Processing map and kinetic analysis for hot deformation of an as-cast AZ91D magnesium alloy

The hot deformation behavior of as-cast AZ91D magnesium alloy has been investigated by using the processing map and the standard kinetic analysis based on hot compression tests. The compression tests were conducted in the temperature range of 220–380 °C and at a strain rate from 0.001 to 1 s−1. The processing map for a true strain of 0.6 was developed on the basis of a dynamic material model by applying the flow stress data obtained from the compression tests. It was found that the processing map exhibited one single domain of good workability associated with dynamic recrystallization (DRX) in the temperature range of 280–380 °C and at strain rates lower than 0.01 s−1, with a peak power dissipation efficiency of 32% observed at 340 °C and 0.001 s−1. At temperature range of 260–370 °C, a wide region of flow instability was observed for the strain rates ranging from 0.01 to 1 s−1. The hot deformation behavior represented by the DRX domain and the unstable region was discussed by referring to microstructure evolution during compression.

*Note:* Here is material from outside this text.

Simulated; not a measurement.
{"formula": "PdRhTe", "space_group": "P2_1/m", "property": "optical response and colour of a metal", "method": {"name": "r²SCAN", "program": "dft", "known_error": "In our tests on 21 metals, its reflectance near 633 nm missed the measured one by 4 percentage points in the median, but by 19 to 28 in copper, TiN and AuAl₂, and in an earlier test by 38 in VN."}, "notes": ["The spectrum is that of independent particles, without local fields or spin–orbit coupling. The free electrons' damping isn't calculated, but taken as 0.1 eV. The transitions between bands are smeared by 0.1 eV, and their lifetimes, which would smooth peaks and dips, are left out.", "A reflectance is a flat surface's at normal incidence, and the colour is that of its mirror reflection in daylight. They and ε are means over polarisations. The film is free-standing and has that mean ε, and the sunlight is AM1.5G. The sphere is far smaller than the wavelength, and a value for a range is a mean over photon energy.", "The lowest plasmon is taken as the first energy at which ε₁ rises through zero with an ε₂ under 2, or under 5 if that zero is sharp. The strongest peak of energy loss can lie far higher. Over 8 eV ε₁ often grazes zero, so the plasmon can be many eV wide, and another zero could have counted. Its energy hasn't been tested against measurement."], "structure": {"cell": {"a": 4.277, "b": 4.062, "c": 6.231, "beta": 99.37}, "sites": [["Pd", "2e", 0.1539, 0.25, 0.1636], ["Rh", "2e", 0.7386, 0.25, 0.4985], ["Te", "2e", 0.2901, 0.25, 0.7626]], "relaxed_in": "r²SCAN", "starting_structure": "a calculated one from the Alexandria database"}, "values": {"unscreened_plasma_energy_of_free_electrons_eV": 4.14, "least_unscreened_plasma_energy_over_polarisations_eV": 3.09, "polarisation_of_plasmon_and_onset": "in the direction in which the crystal conducts best", "lowest_plasmon_eV": 19.93, "interband_onset_eV": null, "reflectance_percent": {"450 nm": 51, "550 nm": 52, "633 nm": 54, "650 nm": 55}, "permittivity_at_633_nm": {"ε1": -0.48, "ε2": 20}, "interband_ε2": {"0.5 eV": 45, "0.75 eV": 28, "1 eV": 24, "1.25 eV": 25, "1.5 eV": 25, "2 eV": 19, "3 eV": 12, "5 eV": 6.2}, "plasmonic_quality_−ε1/ε2_at_633_nm": 0.02, "colour_CIELAB": {"L*": 77, "a*": 1, "b*": 2, "C*": 2}, "sunlight_absorbed_by_an_opaque_piece_percent": 44, "daylight_through_a_10_nm_film_percent": 25, "width_of_hyperbolic_range_eV": 0.0, "absorption_of_a_small_sphere_in_water_um2_per_um3": {"400 to 700 nm": 17, "700 to 1350 nm": 5.2}, "mean_interband_ε2_from_800_to_2500_nm": 27}, "ground_state": {"method": "r²SCAN", "program": "dft", "energy_above_hull_meV_per_atom": 43, "magnetic_order": "none"}, "notes_on_the_results": {"notes": ["The free electrons' plasma energy is 4.14 eV (5.1 at 31° from a, 4.0 along b and 3.1 at 40° from c). The plasmon is given for light polarised in the direction in which the crystal conducts best. That polarisation's ε₁ first rises through zero at 1.94 eV, but with an ε₂ of 17 that is too damped to count as a plasmon. The lowest zero that is sharp, or has little loss, is the plasmon at 19.93 eV.", "For light polarised in the direction in which the crystal conducts best, the ε₂ of the transitions between bands is already over 1 at 0.3 eV, the lowest energy that is looked at, so no onset is given. A clear window, in which it stays under 1 just above the plasmon, is looked for only where the plasmon lies under 5 eV.", "At 633 nm, by axis, ε is −4.4 + 15i at 3° from c, 0.06 + 24i along b and 2.9 + 20i nearly perpendicular to the bc plane. Depending on the polarisation, the reflectance runs from 51 to 57%, a contrast of 6 points.", "The absorption of a small sphere of it in water has no strong, clear peak between 0.5 and 5 eV, but rises to 59 μm² per μm³ by 5 eV. The sphere's plasmon needs ε₁ near −3.5 and a small ε₂.", "From 0.82 eV to 5.41 eV, ε₁ is negative for one polarisation and positive for another, and that is the widest of several such stretches. But to count as hyperbolic it has to be larger in size than ε₂ in both, and no such range is 0.05 eV wide. Within that stretch it comes nearest at 1.11 eV, where ε is −14 + 27i at 40° from c and 11 + 22i at 50° from a."]}, "run_times": {"this_property": ["r²SCAN single point with independent-particle optics (6 atoms, 560 k-points, 280-point k-mesh for the optics, 106 bands, k·p interpolation between the k-points): 83 s on 4 vCPUs (Intel Xeon)."]}}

Kinetic analysis of the flow stress data at a true strain of 0.6 yielded a stress exponent of 6.99 and an apparent activation energy of 156 kJ/mol for deforming at 260 °C with the strain rates ranging from 0.001 to 0.01 s−1. A stress exponent of 6.49 and an apparent activation energy of 145 kJ/mol were determined for deforming at 300–380 °C with a relatively lower strain rates ranging from 0.001 to 0.1 s−1. The results suggest that the thermally activated climb process associated with basal glide is considered to be the rate controlling factor or deformation mechanism for the two regions.